> [DOCUMENT SECTION]:
AMD CPU speculation... and expert conjecture

Page 736 - Seeking answers? Join the Tom's Hardware community: where nearly two million members share solutions and discuss the latest tech.
Status
Not open for further replies.

jdwii

Splendid

Stop killing the messenger he is nothing more then repeating what some people in the leading industry have been saying.
 


People like us by new dGPUs. The majority of people keep their aged PCs about a decade too long, then buy a new one.

dGPUs are going to be squeezed by APUs, since the low end market where most of those sales are going to get eaten up.
 
In regards to ICC, unless you have an app this is EXTRAORDINARILY sensitive to performance, no one uses it. MSVC is king on Windows, GCC is king elsewhere (though LLVM is going to displace it; it's a much better development environment). I've used ICC once, and it was on a project that actually cares about 5% performance gains.

> [WHAT IS NEEDED]:
According to the forum thread on AMD CPU speculation, which compiler is king on Windows?

> [EXTRACTED RECORDS]:
Tetragonal NbRe2Ag from first principles

This crystal was derived from NbMo2Ag (P4/mmm; itself made from Mo by substitution) by replacing Mo by Re.

Method
We optimised the atoms and lattice with plane-wave PBEsol, keeping the symmetry. For comparison we relaxed it with the machine-learned potential PET-OMAD-S.

Computing times, on virtual CPUs of a shared Intel Xeon (Granite Rapids) server
Method | k-points | One run
PBEsol | 12×12×7 | 26 s on 1 CPU
r2SCAN | 12×12×7 | 2 min on 1 CPU
PET-OMAD-S | n/a | under 1 s on 1 CPU
One run is the wall time to compute the 4-atom cell from scratch, at fixed geometry with those k-points, plus any analysis of its bands, orbitals and charges, which differs between methods.

A machine-learned potential finds that this structure, once disturbed, distorts and gains at least 65 meV per atom. The plasma energy is the unscreened one, from the bands' slopes on the Fermi surface, which was sampled on a fine grid of its own, and not on the k-mesh. It is not the plasmon's energy, which is shifted by transitions between bands. Among metals that have been measured, Drude fits to optical data mostly come within 10% of such values for simple and noble metals. They are up to about 40% lower for transition metals and their compounds, and lower still for strongly correlated ones. The mean over directions is a root mean square. Spin-orbit coupling can matter with Re: in tests on metals with 5d elements, it lowered the plasma energy by 5% typically and 17% at most. The product ρλ of resistivity and mean free path follows from the Fermi surface alone, which was sampled on a fine grid of its own, and not on the k-mesh. It assumes one mean free path λ for all electrons, and gives neither ρ nor λ by itself. The smaller it is, the less resistivity a thin film's or wire's surfaces add. As a guide to real films it is rough: among metals that have been measured, fits to resistivity against thickness match it for some, and are larger for most, at times tenfold. The mean over directions is a harmonic one. Spin-orbit coupling can matter with Re: in tests on W and Pt, it raised ρλ by 10 to 25%.

Properties
Method | Formation energy (eV/atom) | Volume per atom (Å³) | Drude plasma energy (mean over directions), in eV | Resistivity times mean free path, ρλ (mean over directions), in 10⁻¹⁶ Ω m²
PBEsol | 0.450 | 15.82 | 5.30 | 8.97
PET-OMAD-S | 0.459 | 15.65 | n/a | n/a

It has no band gap in PBEsol, and the states at the Fermi level are mainly Re d.

Stability
At 0 K, PBEsol finds no imaginary vibration at the zone centre, though PET-OMAD-S finds it unstable, with imaginary vibration in a supercell of 16 atoms (down to 60i cm⁻¹). In PBEsol it is unstable against its elements.

Structure
The crystal is tetragonal (P4/mmm). Its primitive cell in JSON:
{"lattice_angstrom": [[3.3149, 0.0, 0.0], [0.0, 3.3149, 0.0], [0.0, 0.0, 5.7597]], "species": ["Nb", "Re", "Re", "Ag"], "fractional": [[0.0, 0.0, 0.0], [0.5, 0.5, 0.2343], [0.5, 0.5, 0.7657], [0.0, 0.0, 0.5]]}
Cd3HgSeS2Te (Cm)

This crystal was derived from Cd3HgSe3Te (Cm; itself made from CdSe by substitution) by replacing 66.7% of the Se by S in an ordered pattern.

HSE06: hybrid DFT, gave the structure
r2SCAN: meta-GGA DFT, relaxed for itself
PET-MAD-S 1.6: machine-learned potential, relaxed for itself
PBEsol: plane-wave DFT, relaxed for itself

Computing times, on virtual CPUs of a shared AMD EPYC server
Method | k-points | One run
HSE06 | 4×2×4 | 85 s on 2 CPUs
PBEsol | 6×4×6 | 90 s on 1 CPU
r2SCAN | 6×4×6 | 2.9 min on 1 CPU
PET-MAD-S 1.6 | n/a | under 1 s on 1 CPU
One run is the wall time to compute the 8-atom cell from scratch, at fixed geometry with those k-points, plus any analysis of its bands, orbitals and charges, which differs between methods. Semilocal runs correct the energies, forces and stresses of HSE06 for a coarse k-mesh, and a single run's time leaves them out.

Spin-orbit coupling is left out of the properties listed below, though the crystal holds Hg and Te. The formation energy's elemental references include the S8 molecule. The HSE06 k-mesh is coarse, which can put its gap about 0.05 eV off.

The crystal is monoclinic (Cm). Its primitive cell in POSCAR format:
Cd3HgSeS2Te
1.0
0 4.3409 0
-3.5124 0 6.6152
7.9979 -2.1704 0.0054
S Se Cd Te Hg
2 1 3 1 1
Direct
0.9317 0.2688 0.8634
0.19 0.8556 0.38
0.4467 0.7789 0.8934
0.7493 0.0638 0.4985
0.4853 0.1676 0.9707
0.0059 0.661 0.0118
0.6835 0.3511 0.367
0.2593 0.605 0.5185

Hg has 1 S at 2.59, 1 Se at 2.65 and 2 Te at 2.76 Å.

Property | HSE06 | r2SCAN | PET-MAD-S 1.6 | PBEsol
Band gap (eV) | 0.93 | 0.50 | n/a | 0.03
Formation energy (eV/atom) | −0.602 | −0.598 | −0.606 | −0.447
Volume per atom (Å³) | 28.72 | 28.62 | 28.61 | 27.86
Bulk modulus (GPa) | n/a | n/a | 48 | 51
Harmonic-mean electron mass (m_e) | n/a | 0.083 | n/a | n/a
Shear modulus (GPa) | n/a | n/a | 14 | 15

In HSE06 the gap is direct.

At 0 K, HSE06 finds no imaginary vibration at the zone centre.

Trigonal Ag2Co3F8 from first principles

Ag2Co3F8 was built from Li2Mn3F8 (R-3m) by replacing Mn by Co, then replacing Li by Ag.

VASP relaxed the cell in rev-vdW-DF2, with PBE PAW potentials (F, Co, Ag), a 520 eV cutoff, Gaussian smearing of 0.1 eV. That geometry also served for PBEsol (GPAW).

Computing times, on virtual CPUs of a shared server
Method | k-points | One run
rev-vdW-DF2 (VASP) | 6×6×6 | not given
PBEsol (GPAW) | 6×6×6 | 4.4 min on 8 CPUs
One run is the wall time to compute the 13-atom cell from scratch, at fixed geometry with those k-points, plus any analysis of its bands, orbitals and charges, which differs between methods.

The spins were started parallel, and another order may lie lower.

data_Ag2Co3F8
_symmetry_space_group_name_H-M 'R-3m'
_symmetry_Int_Tables_number 166
_cell_length_a 6.226
_cell_length_b 6.226
_cell_length_c 16.444
_cell_angle_alpha 90
_cell_angle_beta 90
_cell_angle_gamma 120
loop_
_atom_site_label
_atom_site_fract_x
_atom_site_fract_y
_atom_site_fract_z
Ag1 0 0 0.1493
F1 0.3642 0.1821 0.0661
F2 0 0 0.3972
Co1 0 0.5 0

Co has 6 F at 2.03 to 2.08 Å; Ag has 6 F at 2.39 to 2.53 Å.

Method | Band gap (eV) | Formation energy (eV/atom) | Spin moment per atom (μB) | Volume per atom (Å³)
rev-vdW-DF2 | 0.35 | −1.497 | 0.69 | 14.16
PBEsol | 0.00 | n/a | 0.69 | n/a

In rev-vdW-DF2 the valence edge is mainly Co d; the conduction edge is mainly Co d.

Crystal record: AlGaV2O8 (C2/m)

This crystal was modelled from GaVO4 (Cmcm) by replacing 50% of the Ga by Al in an ordered pattern.

Method
Our DFT code relaxed the cell in r2SCAN, with our DFT code's soft PAW datasets, plane waves to 500 eV, Gaussian smearing of 0.02 eV. That geometry also served for the hybrid HSE06 (our DFT code). A copy was also relaxed with PBEsol (our DFT code) and PBEsol+U (VASP; U = 3.25 eV on V d).

Computing times, on virtual CPUs of a shared AMD EPYC server
Method | k-points | One run
r2SCAN (our DFT code) | 6×6×4 | 36 s on 1 CPU
PBEsol (our DFT code) | 6×6×4 | 22 s on 1 CPU
PBEsol+U (VASP) | 6×6×4 | not given
MS-B86bl (VASP) | 6×6×4 | not given
r2SCAN+D3(BJ)-ATM (our DFT code) | 6×6×4 | 28 s on 1 CPU
HSE06 (our DFT code) | 3×3×3 | 37 s on 1 CPU
HSE12 (our DFT code) | 3×3×3 | 38 s on 1 CPU
HSE06+BSE (VASP) | 6×6×4 | not given
One run is the wall time to compute the 12-atom cell from scratch, at fixed geometry with those k-points, plus any analysis of its bands, orbitals and charges, which differs between methods. The time of a method with +BSE in its name includes its semilocal bands and screening, but not the run whose gap it borrows.

Properties
Property | Method and value
Band gap (eV) | r2SCAN gives 3.51, HSE06 gives 4.74, PBEsol gives 3.12, PBEsol+U gives 3.12
Formation energy (eV/atom) | r2SCAN gives −2.586, PBEsol gives −2.420
Volume per atom (Å³) | r2SCAN gives 11.11, PBEsol gives 11.14, PBEsol+U gives 11.28
Mean static permittivity | r2SCAN gives 9.8, PBEsol gives 10.2
Bulk modulus (GPa) | PBEsol gives 108
Harmonic-mean hole mass (m_e) | r2SCAN gives 1.85, PBEsol gives 1.81, PBEsol+U gives 1.81

In r2SCAN the gap is indirect; the valence edge is mainly O p; the conduction edge is mainly V d. Excitons were added by the Bethe-Salpeter equation (HSE06+BSE, in VASP), on PBEsol bands moved rigidly to the gap of HSE06. In tests, such excitons' binding energies lay up to 35% above those of published calculations. The ions are held still. In a polar crystal their screening weakens the real binding, at times severalfold if it is well under 1 eV. The equation's k-mesh and limited bands can put its refractive index 5% off, or 10% near the absorption edge. HSE06's gap is often 1 to 3 eV too narrow in a wide-gap crystal, and about 1 eV in a thin film, which puts the excitons too low by as much, and an index up to 15% too high. In HSE06+BSE, the lowest direct exciton's binding energy is 1.14 eV, the lowest bright exciton's energy is 3.74 eV and the mean refractive index at 589 nm is 2.15. The binding energy counts from the smallest direct gap, and that exciton is dark or weak.

Stability
At 0 K, r2SCAN finds no imaginary vibration at the zone centre.

Structure
data_AlGaV2O8
_symmetry_space_group_name_H-M 'C2/m'
_symmetry_Int_Tables_number 12
_cell_length_a 8.128
_cell_length_b 5.535
_cell_length_c 5.925
_cell_angle_alpha 90
_cell_angle_beta 90.09
_cell_angle_gamma 90
loop_
_atom_site_label
_atom_site_fract_x
_atom_site_fract_y
_atom_site_fract_z
O1 0.2307 0 0.4695
O2 0.2408 0 0.0254
O3 0.0202 0.231 0.7419
V1 0.3578 0 0.2533
Al1 0 0 0.5
Ga1 0 0 0

Al has 6 O at 1.88 to 1.93 Å; V has 4 O at 1.65 to 1.79 Å; Ga has 6 O at 1.96 to 2.00 Å.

LaY3Se4 (Pm-3m)

LaY3Se4 was modelled from LaSe (Fm-3m) by replacing 75% of the La by Y in an ordered pattern.

How was it computed?
We optimised the atoms and lattice with plane-wave LDA in VASP, keeping the symmetry. For comparison we relaxed it with the machine-learned potential PET-OMAD-S.

Computing times, on virtual CPUs of a shared server
Method | k-points | One run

> [RESULT OF THIS EXERCISE]:
MSVC is king on Windows.